Of course, the evidence very clearly demonstrates that ETF investors are doing a pretty lousy job of market timing. But judging from their continued growth -- in terms of both assets and funds -- investors have yet to learn this lesson.

Does this mean that investors should favor traditional index funds over ETFs? Absolutely not. They can be great products that offer investors an inexpensive way to gain exposure to the stock market. They can also be slightly more tax efficient than traditional mutual funds.

But the ETF industry strikes me as one that's in the tail end of a gold rush, as providers are falling all over themselves to innovate and seize market share. I've spoken with a number of people who work at these firms, and they inevitably defend their latest spurious concoction along the lines of "Well, it's attracting assets. Investors clearly want it."

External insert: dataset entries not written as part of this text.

Properties predicted by machine learning for known or invented materials

[ML-r2SCAN meta-GGA] Rb2Mg4TiF14 (C2/m), (001) surface: VBM depth below vacuum = 7.90 eV
[ML-DFT (PBEsol)] hexagonal Sc6VRe3C5 (P6_3/mmc, no. 194): compression modulus = 166 GPa
[ML-r2SCAN meta-GGA] orthorhombic magnesium selenide (Cmc2_1, no. 36), 300 K: lattice contribution to thermal conductivity in the isotopically pure limit = 16.1 W/m·K
[ML-r2SCAN meta-GGA] orthorhombic LaIrSb (Pnma, no. 62): intraband plasma frequency = 3.08 eV
[ML-r²SCAN+rVV10 with HSE06 band edges] Pt(100)/1L PbI2 (remark: this method failed a lab check): electron Schottky barrier = 0.93 eV
[an ML model of a dielectric-dependent hybrid+SOC] AgNbO3/PbZrO3 interface (substrate: Ba0.5Pb0.5SnO3(001)) (remark: this method failed a lab check): conduction band offset of PbZrO3 with respect to AgNbO3 = 1.30 eV
[ML-r2SCAN meta-GGA] a-SiO2/a-HfO2 (oxide layer: 75% Dy + 25% Te) (remark: a learned potential made the glass; this method failed a lab check; the HfO2 is largely crystalline): ΔVth = -0.418 V
[ML-r²SCAN+D3] amorphous Sb15Si16S69 (remark: a learned potential made the glass): energy of formation = -0.37 eV atom⁻¹
[ML-r2SCAN meta-GGA] orthorhombic SrRh4B4 (Cmmm, no. 65): E_f = -0.49 eV atom⁻¹
[ML-HSE06 hybrid DFT] monoclinic AgCrTiS4 (P2_1/m, no. 11): estimated energy band gap = 0.94 eV
[ML-r²SCAN+rVV10] monoclinic ZrRuF8 (P2_1/c, no. 14): E_f = -2.98 eV atom⁻¹
[ML-DFT (PBEsol)] Pt9AgSn2 (P4/mmm), (113) surface: vacuum work function = 5.15 eV
[ML-r2SCAN meta-GGA] cubic Ti3VC3N (I4_132, no. 214), neutral nitrogen vacancy (Vac(N)), N-rich: ΔEf = 2.87 eV
[ML-r²SCAN+rVV10] R-3 La4Ti3O12(01-12) on Pnma GeS(100) (remark: this method failed a lab check): work of separation W_sep = 0.87 J/m^2
[ML-r2SCAN meta-GGA] orthorhombic IrAu3Zn4 (Amm2, no. 38), (100) surface plane: vacuum work function = 4.63 eV
[ML-r2SCAN meta-GGA] Tl on top of AlGaN2(0001): energy per unit interface area = 1.60 J/m^2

And that's certainly true. But history demonstrates that what investors are currently clamoring for is precisely the thing that's worst for them. It would be nice if some of the ETF providers were able to step back, take the long view, and come to the conclusion that just because there's a demand for a fund that provides double the return of the Peruvian market (not that there is, yet), meeting that demand will ultimately dent their reputation in the long run.

In the end, mutual fund managers essentially decide to build their business on one of two types of investors: serious investors who are interested in building their wealth over the long term; and those seeking to strike it rich by hopping from one investment fad to another. Investors in the former category can certainly use ETFs to help reach their goals. It's just a shame that the ETF industry, by and large, seems to be spending so much time trying to appeal to the latter group of investors instead. Don't be one of them.